Like other comments here, they refuse to go to shelters. Reasons are varied. Some have a pet. (Now, I do to, but it seems a foregone conclusion that when you are living off govt dole you might not have all the privileges other people do.) Some people have acquired possessions too numerous and bulky to bring into a shelter. (Same as before, maybe now isn't the time to build your household and not on land that isn't yours. Almost exclusively such accumulations occur from discarded things on curbs and not anything from Grandma's heirlooms.) More commonly, many are dealing with substance abuse be it alcohol, opiates, crack, kush, or whatever and being rowdy and disorderly in a shelter is gonna get you booted.

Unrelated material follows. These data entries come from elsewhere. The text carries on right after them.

DFT results

YRu₂Cu₂C in #123
functional: HSE
enthalpy of formation: -0.14 eV atom⁻¹

Mg₃Sn₃S₂Se₄ in #164
functional: HSE
average DOS within approximately ±0.4 eV of the Fermi level: 0.077 states/eV per atom

InScAl₃N₅ in #160, -1.2% uniaxial strain along [0001]
functional: GGA-PBEsol
theoretical Eg^dir: 1.646 eV

AlNiCu₄ in #123
functional: r²SCAN
average DOS within approximately ±0.2 eV of the Fermi level: 0.411 states/eV per atom
isotropically averaged Drude plasma energy: 6.224 eV
basal-plane Drude plasma energy ħω_p: 6.008 eV
Drude ħω_p (c-axis component): 6.635 eV
ρ0λ averaged over transport directions: 8.663 10⁻¹⁶ Ω m²
resistivity–mean free path product in the basal plane: 8.894 10⁻¹⁶ Ω m²

Rb₂CdHgSb₂ in #187
functional: PET-MAD-S 1.6 (machine-learned potential)
remark: without LO-TO splitting
highest-frequency Γ mode without LO–TO splitting: 161 cm^-1

gamma-TiCu in #129, +2.4% biaxial strain in the (100) plane
functional: GAM
average DOS within approximately ±0.2 eV of the Fermi level: 0.653 states/eV per atom
⟨vF⟩: 3.632 10⁵ m/s
strain energy per atom: 7.288 meV/atom
avg. in-plane stress (+ = tension): 3.371 GPa

trigonal BaSi₂, -0.75% biaxial strain in the (10-10) plane
functional: r²SCAN
unit cell dimension c: 5.338 Å
crystal density: 4.234 g cm⁻³
mean nearest-neighbour (NN) spacing: 2.721 Å
shortest Ba–neighbor distance in the first coordination shell: 3.302 Å
d_max from Ba to its first coordination shell: 3.307 Å
lattice strain perpendicular to the (101̄0) planes: 0.501 %
measured: BaSi2 (high-pressure form, EuGe2 type, P-3m1): density 4.26 g/cm³; unstrained BaSi2 (P-3m1): a = 4.065, c = 5.347 Å (polycrystal, powder XRD)

Cs₂PoBrCl₅ in #107, +3% biaxial strain in the (100) plane, other dimensions held
functional: DFT-LDA
theoretical Eg^dir: 2.985 eV

LiMnO2 in P2/c
functional: HSE
theoretical band gap: 3.47 eV

RbScO₂ in #194, +1% uniaxial strain along [1-100]
functional: HSE
theoretical band gap: 5.07 eV

GePb₂Te₃ in #164, at 6 GPa
functional: r²SCAN
atomic volume: 28.8 Å³ per atom

MgHg₂Zn₂S₅ in #160
functional: r²SCAN
mh* (harmonic average over directions): 0.396 m₀

CaIn₂As₂ in #166
functional: r²SCAN0
theoretical Eg^dir: 1.141 eV

hexagonal HfB₂, +0.75% biaxial strain in the (10-10) plane
functional: OFR2
atomic volume: 10.0 Å³ per atom
measured: unstrained HfB2 (P6/mmm): volume 9.90 Å³/atom (diffraction)

Cd₂Be₂S₃Se in #160, -0.5% uniaxial strain along [1-100]
functional: r²SCAN
mean ε_trans: 0.143 %

Ta₂Ru₃Al in #65
functional: GGA-PBEsol
lowest zone-center optical phonon frequency (negative if imaginary): 89.72 cm^-1
electron-phonon coupling strength λ: 0.883
mean free path of electrons at room temperature: 2.747 nm

Pd6CuAu2Zn3 in Cmmm
functional: GGA-PBEsol
average distance from Cu to its 12 nearest neighbors: 2.784 Å

V₂B in #140
functional: GGA-PBEsol
average DOS within approximately ±0.4 eV of the Fermi level: 0.592 states/eV per atom
polycrystalline shear modulus in the Voigt-Reuss-Hill approximation: 203.9 GPa
polycrystalline Young's modulus (Hill): 484.2 GPa
C11: 516.9 GPa
C12: 99.62 GPa
C13: 157.7 GPa

SrRh2B2N in I4/mmm, at 5 GPa
functional: DFT-LDA
atomic volume: 11.8 Å³ per atom

ordered Rb₁.₂₅Na₀.₇₅S in #6
functional: GGA-PBEsol
enthalpy of formation: -1.02 eV atom⁻¹

MgZn7S4O4 in Cm
functional: r²SCAN+D4
one-third of the trace of the high-frequency dielectric tensor: 4.881
long-wavelength refractive index n∞ averaged over polarisation directions: 2.209

Cs₂Mg₂Au₂SeS₃ in #8
functional: GGA-PBEsol
remark: doubtful
mh* (harmonic average over directions): 0.449 m₀

Nb₂PtAu in #123, on the lattice of Nb2PtNi
functional: r²SCAN-L
remark: doubtful
average DOS within approximately ±0.2 eV of the Fermi level: 0.599 states/eV per atom
⟨vF⟩: 5.001 10⁵ m/s

rock-salt CdS in #225, -1% uniaxial strain along [111]
functional: PBE0
theoretical band gap: 1.48 eV
measured: unstrained CdS (wurtzite, P63mc): band gap 2.45 eV (direct)

TiNiCuZn in #216
functional: r²SCAN-L
theoretical band gap: 0.00 eV

Sr₃SeTe₂ in #164
functional: r²SCAN
average electron effective mass: 0.37 m₀

V2Pd3 in I4/mmm
functional: r²SCAN
lowest zone-center optical phonon frequency (negative if imaginary): 91.27 cm^-1

Y₂ScInN₄ in #65, -2% uniaxial strain along [010]
functional: GGA-PBEsol
remark: without LO-TO splitting
highest-frequency Γ mode without LO–TO splitting: 633 cm^-1

AuGeSb in #198
functional: WC
remark: doubtful
average DOS within approximately ±0.4 eV of the Fermi level: 0.387 states/eV per atom

RhAgCu₄ in #216
functional: optB86b-vdW
average DOS within approximately ±0.2 eV of the Fermi level: 0.430 states/eV per atom

CdBe₂S₂Se in #44
functional: r²SCAN0
theoretical band gap: 3.59 eV

FeNiCu₂ in #119
functional: PBEsol+DMFT
theoretical band gap: 0.00 eV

Some are mental cases.

They block intersections here to panhandle and hold quart bottles of beer in their hand while they do it. Don't want to get dehydrated while doing that hard work after all.

But whatever their reasons, there are plenty of morons out there like Jeff Few who feel the vagrants have the right to piss, shit, steal, panhandle, rave, trash, and obstruct our sidewalks, streets, parks, and neighborhoods. Usually such morons like Few don't live close to the mayhem of vagrants. There are places in shelters here but noooooo, we're gonna stay on the street living off the fat of the land and disrupting the lives of people around us.

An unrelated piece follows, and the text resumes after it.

Simulation summary

Within HSE06 hybrid DFT, Pca2₁ Hf0.5Zr0.5O2 with 3.12% Gd on cation sites and 1.56% F on anion sites (stress-free, one quasi-random Zr16Hf15GdO63F cell) (remark: not checked against measurements) is found to have a unit-cell parameter a of 5.268 Å, a lattice constant b of 5.059 Å and a lattice constant c of 5.089 Å. A Zn atom (neighbours O at 1.83, 1.91 and 1.96 Å; nearest metal Zn at 2.94 Å; 2.34 Å from the defect) at an O vacancy (charge +1; the missing O was bonded to 5 Zn; nearest metals Zn at 2.2 Å, Zn at 2.2 Å, Zn at 2.3 Å, Zn at 2.4 Å and Zn at 2.7 Å) in amorphous GaZnO_x (Ga/Zn = 1/5) was studied in HSE06 on r2SCAN geometries (remark: not checked against measurements; a learned potential made the glass; it may ionize in a larger cell; the isotropic part lacks core polarization; this form is never the stable one in HSE06), where its A_iso(⁶⁷Zn) equals 13.7 MHz, its principal ⁶⁷Zn HFCC (smallest in magnitude) equals 10.9 MHz, its intermediate-magnitude ⁶⁷Zn A-tensor principal component equals 12.6 MHz and its ⁶⁷Zn hyperfine principal value (largest in magnitude) equals 17.5 MHz. A C atom (bonded to H, 2 C and Ru; one of 4 alike) of intact adsorbed tricarbonyl(1,3-cyclohexadiene)ruthenium on hydroxylated (-111) face of monoclinic-phase HfO2 bearing 2.3 terminal and 2.3 bridging OH groups per square nanometer (coverage 0.76 per nm²) was studied in HSE06 ΔSCF on r2SCAN+rVV10 geometries (remark: its lab check passed, but had no case like this), where its C 1s core-electron binding energy (CEBE) from the adsorbate-free substrate's vacuum level on a scale anchored to one measured line equals 289.95 eV. Within transition-state theory on HSE06-D3(BJ)//r2SCAN+rVV10, the etch step Cl2(g) → Cl (on 1 Al) + Cl (on 1 O) (Cl2 breaking its Cl-Cl bond) on bare (0001) surface of α-Al2O3 (1.37 nm² cell) (remark: not checked against measurements) is found to have a log10(rate/s⁻¹) per free site, from the gas at 1 Torr and 25 °C of 4.2, a log10(rate/s⁻¹) per free site, from the gas at 1 Torr and 250 °C of 3.3, a log10(rate/s⁻¹) per free site, from the gas at 1 Torr and 600 °C of 3.0, a log10 k_ads→TS (s⁻¹) at 25 °C, adsorbed state as reactant of 5.7, a log10 k_ads→TS (s⁻¹) at 250 °C, adsorbed state as reactant of 8.5 and a log10 k_ads→TS (s⁻¹) at 600 °C, adsorbed state as reactant of 10.1. the reaction RuCp2* → Ru(cyclo[CCHCHCHCH])(Cp)* + H* on Ru(0001) precovered with 7.5 NH per nm² (1.59 nm² cell) was studied in harmonic transition-state theory on RPBE//rev-vdW-DF2 (remark: may be too fast, as any rise to the separated fragments isn't counted; the reactant is unbound in this method, so this means little), where its 200 °C forward rate constant, log10(k/s⁻¹) equals 1.3, its 300 °C forward rate constant, log10(k/s⁻¹) equals 3.3 and its 400 °C forward rate constant, log10(k/s⁻¹) equals 4.7. Within r2SCAN-D4//ωB97X-D3(BJ), O atom elimination from AsO2(OH) upon gas-phase electron capture to leave the AsO(OH)⁻ anion (remark: not checked against measurements) is found to have a minimum energy thermochemically required for the reaction at 0 K of 2.01 eV. A gain peak (mostly the rock of CH3 bonded to C) in the infrared difference spectrum (after less before, reacting groups only, field normal to the surface, 20 cm-1 line width) of the step N-H* + Hf(NEtMe)4 → N-Hf(NEtMe)3* + HNEtMe on α-cristobalite SiO2(101) with a surface NH2 density of 4.9 nm⁻² (1.6 nm² cell) was studied in r2SCAN+rVV10 (remark: such values missed their lab check in r2SCAN+rVV10; one of several forms of this termination; the product may have lower forms), where its band position (harmonic approximation) equals 1225 cm⁻¹. Within r2SCAN meta-GGA, the O-vacancy pair (O_{N}–Va_{B}) in hexagonal BN (at the measured lattice, charge -2, atom: N with 3 B at 1.43 to 1.65 Å, 1.8 Å from the defect) is found to have a ground-state Bader charge of N of -2.18 e and a change in N Bader charge relative to the perfect crystal of 0.04 e. gaseous CNMe (name: methyl isocyanide) was studied in ωB97M-V//ωB97X-D3(BJ), where its vertical IE equals 11.51 eV and its ionization energy (adiabatic) equals 11.43 eV. C at an interstitial site (C_{i}) in β-Si3N4 [P63/m, No. 176] (charge +1, spin 1/2, about C1 symmetry, nucleus: Si with 4 N at 1.70 to 1.74 Å, 2.42 Å from the atom with the most spin) was studied in PBEsol on HSE06 geometries, where its atomic spin population (Voronoi partitioning) equals 0.026 electrons. Within r2SCAN meta-GGA, diffusion of interstitial Mn in orthorhombic NiSi [Pnma, No. 62] (axes b < a < c) is found to have a net Bader charge of the Mn atom in the transition state of -0.04 e, a m_Mn at the TS of 2.06 μB, a saddle-point relaxation volume of 18.9 Å^3, a nearest manganese-silicon distance at the transition state of 2.18 Å and a nearest manganese-nickel distance at the transition state of 2.38 Å. Within r2SCAN+rVV10, the reaction [C5H4N]* + Ru(dmbd)(CO)3 → [C5H4N]Ru(dmbd)(CO)2* + CO (Ru(dmbd)(CO)3 = tricarbonyl(2,3-dimethylbutadiene)ruthenium) at a full inhibitor layer of pyridine (bound by pyridine → C5H4N* + ½ H2; 4.5 per nm²) on bare TiN(100) (1.78 nm² cell) (remark: not checked against measurements; a structure isn't fully relaxed; from a constrained structure, not a true saddle) is found to have an apparent barrier (transition state vs. separated reactants) of 5.62 eV. Within DFT (PBEsol), wurtzite AlN with 16.7% Y on the cation sublattice, the Y atoms occupying only every other basal plane (stress-free, Al40Y8N48 cell) (remark: the same calculation in r2SCAN+rVV10 missed its lab check) is found to have a high-frequency dielectric constant perpendicular to the c axis of 5.24 and an optical dielectric constant along the c-axis of 5.23. the gas-phase reaction SiH3Me → SiH2Me + H was studied in PBE0-D3(BJ), where its Si-H bond length to the leaving ligand in the reactant equals 1.487 Å, its total Wiberg-Mayer bond order to the leaving ligand equals 0.96, its relaxed force constant of the bond that breaks equals 280 N/m, its atoms-in-molecules (AIM) charge on the leaving ligand in the reactant equals -0.68 e and its electronic dissociation energy to frozen fragments equals 387 kJ/mol. An O atom (bonded to 1 Ga and 3 Zn; 3.87 Å from the defect) at interstitial H (charge -1; as H on metal; nearest metals Zn at 1.6 Å, Zn at 1.7 Å, Zn at 2.9 Å, Ga at 3.2 Å and In at 3.5 Å) in In-Ga-Zn oxide (amorphous, 1:1:4 metal atomic ratio) was studied in r2SCAN meta-GGA (remark: not checked against measurements; a learned potential made the glass; usually not the lowest form at this charge; includes a lasting rearrangement of the glass; without the cell's charged background, about 0.2 eV higher per unit of positive charge; with the core hole its sign may differ), where its initial-state contribution to the O 1s binding energy shift from the average over O atoms in the defect-free film equals 0.24 eV and its initial-state oxygen 1s core-electron binding energy minus that of the same atom without the defect equals -0.02 eV. Within scalar-relativistic r2SCAN, an isolated pair of neutral K and Ni atoms (lowest electronic state found, the interaction energy over the bare nuclei's repulsion) (remark: not checked against measurements) is found to have a screening function φ(1.8 Å) of 0.000138, a screening function φ(2 Å) of -1.23e-05 and a screening function φ(2.2 Å) of -0.000216.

If you go near where they camp and hang out, it is nonstop fights and arguments. Police, firemen, ambulances are there at all hours. They scream, shout, fight and rave at each other all the time. There have been several murders in the tent camp close to me.

I could go on about the joys of living near a tent camp but I have found the only ones who will 'get it' are the victims of these camps who live, work, or commute near them - the rest are usually complacent or morons who are extravagant with other people's money and lifestyle - like Few. You don't see the reality of vagrants and it's comforting to think of them as "There, but for the grace of God go I," but their paths to that lifestyle are varied and long, marked with hundreds of wrong choices.

As far as a solution? Sanctioned tent camps. It's truly the most important step. Society can't afford to give them permanent housing that all of them feel entitled to and many of us resent providing such a huge handout to people showing no indication of reform.
43
@38: Yes, I do believe so. Last week, at a Capitol Hill Community Council open house, I met two women from Seattle Public Utilities who work on their department's sharps disposal pilot project. One has also been involved in providing garbage bags and filled-bag removal at unsanctioned encampments as part of SPU's encampment trash pilot program. She has seen people bringing their purple bags of garbage to SPU's pickup locations even after a camp was swept.

Not everyone will clean up after themselves given the same opportunity for curbside refuse pickup that most of us have, but many will.
44
I like Phil M’s vision of Seattle — in which anyone can use the “Spot It Sharp It” app or website to report current or potential transient gathering spots, leading to the immediate dispatch of a team of 24/7-on-call sharps collection installation specialists.
45
@44: Even better, in his vision, illegal homeless encampments don't pose a threat to the rest of the city by being hot-beds for acquisition and transmission of Hepatitis A.
46
@30 I work in an area where many homeless people camp. Several public restrooms, garbage cans, and sharps containers have been added to the area, and yet I still see needles and shit on the ground every day on my walk to the office. The resources have only a marginal effect.